According to another aspect of the subject matter described herein, a non-transitory computer readable medium having stored thereon executable instructions that when executed by a processor of a computer control the computer to perform steps is provided. The steps include receiving, as input, sample AI-implemented computer network behavioral model training data or an AI-implemented computer network behavioral model training data definition. The steps further include generating, based on the input, a test case definition for configuring and controlling components of a network test/emulation system to execute at least one network test. The steps further include executing the at least one network test within the instrumented testbed environment. The steps further include recording network performance and operational data generated from the execution of the at least one network test. The steps further include generating, as output and based on the network performance and operational data, synthetic AI-implemented computer network behavioral model training data.

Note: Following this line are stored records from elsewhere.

# Learned estimates of DFT results for real and hypothetical materials

MoSbSe (space group C2/m) / ML-r2SCAN+rVV10 / plasma energy: 2.33 eV
CHf2 (space group No. 162) / ML-DFT (r2SCAN) / plasma energy: 3.37 eV
Bi9La12Sb3Tm4 (space group No. 99) / ML-r2SCAN+rVV10 / plasma energy: 2.37 eV
Ga8Sc8TiV4 (space group No. 121) / ML-DFT (r2SCAN) / plasma energy: 1.26 eV
Al4C2In5Si3Sr5 (space group No. 160) / ML-DFT (r2SCAN) / plasma energy: 2.54 eV
BCo10Ge5Ti4 (space group No. 166) / ML-DFT (r2SCAN) / plasma energy: 2.24 eV
BaPd2Pt2 (space group No. 139) / ML-DFT (r2SCAN) / plasma energy: 3.48 eV
IrPtSc2 (space group No. 225) / ML-DFT (r2SCAN) / plasma energy: 6.58 eV
Fe2InPd5 (space group No. 139) / ML-DFT (r2SCAN) / plasma energy: 4.27 eV
Nb5Al2Sb (space group I4/mcm) / ML-DFT (r2SCAN) / plasma energy: 2.51 eV
HfPd6Si6 (space group No. 191) / ML-DFT (r2SCAN) / plasma energy: 3.59 eV
Ir2ScSiSr (space group No. 129) / ML-DFT (r2SCAN) / plasma energy: 3.05 eV
Mg6Nb6Zr (space group No. 191) / ML-DFT (r2SCAN) / plasma energy: 3.00 eV
Se8TlV5 (space group No. 12) / ML-DFT (r2SCAN) / plasma energy: 0.63 eV
Cu8Mg6PdRh (space group No. 6) / ML-DFT (r2SCAN) / plasma energy: 5.44 eV
Ge7Mn3 (space group No. 12) / ML-DFT (r2SCAN) / plasma energy: 2.53 eV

compound	symmetry	system	theory	result
K2LiAg3P2S8 (1 0 2)	I-42m, #121	from the bulk band edges	ML-r2SCAN	ionization potential 4.82 eV
Mg4VN4	P-1, #2	-	ML-r2SCAN	mean lattice thermal conductivity with one isotope of each element at 300 K by the Boltzmann equation in r2SCAN 9.7 W/(m K)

# Surrogate-model predictions for materials that may not exist

crystal; space group; theory; elastic modulus c44 [GPa]
Ca2Mg4FeNi2Sb3; R3m, rhombohedral; ML-r²SCAN; 36
Ba3Ca9Al5Zn7Ag4; P4mm, tetragonal; ML-r²SCAN; 20
ZrTi2N3; Fddd, orthorhombic; ML-r²SCAN; 172
Zr2Cu8Te3Se2S4; Cc, monoclinic; ML-r²SCAN; 23
Mg4Sr5In; P4/mmm, tetragonal; ML-r²SCAN; 23
Sr7Sb4O15I2; R-3m; ML-r²SCAN; 30
MgNi12Sb2Ir3; Cmmm, orthorhombic; ML-r²SCAN; 96
OsC2; Pmmn, orthorhombic; ML-r²SCAN; 208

In2NbTi2 [No. 12] was studied in ML-DFT (r2SCAN), where its bulk modulus B0 equals 109 GPa.
Within ML-r²SCAN+rVV10, P4/mmm CuAu(101) on I-42d CuInSe2(110) (remark: this method failed a lab check) is found to have a work of separation per unit area of 1.2 J/m2.
Within ML-r²SCAN with HSE06 band edges, a Mg atom occupying a Li lattice site (MgLi) in lithium phosphate (Li3PO4) [No. 31] (remark: further charges may be stable) is found to have a trap level Et − Ev (+1/0) of 7.3 eV.
La0.66Y0.18Ti0.1Si0.06O1.58 glass was studied in ML-DFT (r2SCAN) (remark: a learned potential made the glass), where its predicted gap with tail states equals 3.7 eV.
AlLiS3O6Cl4 [No. 62] was studied in ML-r²SCAN+rVV10, where its CBM effective mass equals 11 m0.
Within ML-r²SCAN+D3, amorphous Ge37Si13Se34S16 (remark: a learned potential made the glass) is found to have a formation energy of -0.2 eV atom⁻¹.
NiY2SiO6 [No. 29] was studied in ML-r²SCAN and HSE06, where its total (electronic + ionic) dielectric constant equals 12.
Within ML-DFT (r2SCAN), Au5Sn/4H-SiC(000-1) is found to have a specific interfacial energy of 1.1 J/m2.
Au3Sc2Rb10Cs5O10 [No. 62] was studied in ML-DFT (r2SCAN), where its electronic part of the relative permittivity (εel) equals 3.6.
Within ML-r²SCAN+D4, GaSiS3 [No. 1] is found to have a modulus of rigidity of 16 GPa.
Pt3Sn(111) on Si2N2O(110) (sinoite structure) was studied in ML-r²SCAN+rVV10 with HSE06 band edges, where its Schottky barrier Φn equals 4.7 eV.
Within ML-r²SCAN+U, LiGaCr4O8 [F-43m] is found to have a CBM effective mass of 1.2 m0.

The synthetic AI-implemented computer network behavioral model training data includes at least one parameter not included or defined in the AI-implemented computer network behavioral model training data or the AI-implemented computer network behavioral model training data definition. The subject matter described herein can be implemented in software in combination with hardware and/or firmware. For example, the subject matter described herein can be implemented in software executed by a processor.
In one exemplary implementation, the subject matter described herein can be implemented using a non-transitory computer readable medium having stored thereon computer executable instructions that when executed by the processor of a computer control the computer to perform steps. Exemplary computer readable media suitable for implementing the subject matter described herein include non-transitory computer-readable media, such as disk memory devices, chip memory devices, programmable logic devices, and application specific integrated circuits. In addition, a computer readable medium that implements the subject matter described herein may be located on a single device or computing platform or may be distributed across multiple devices or computing platforms.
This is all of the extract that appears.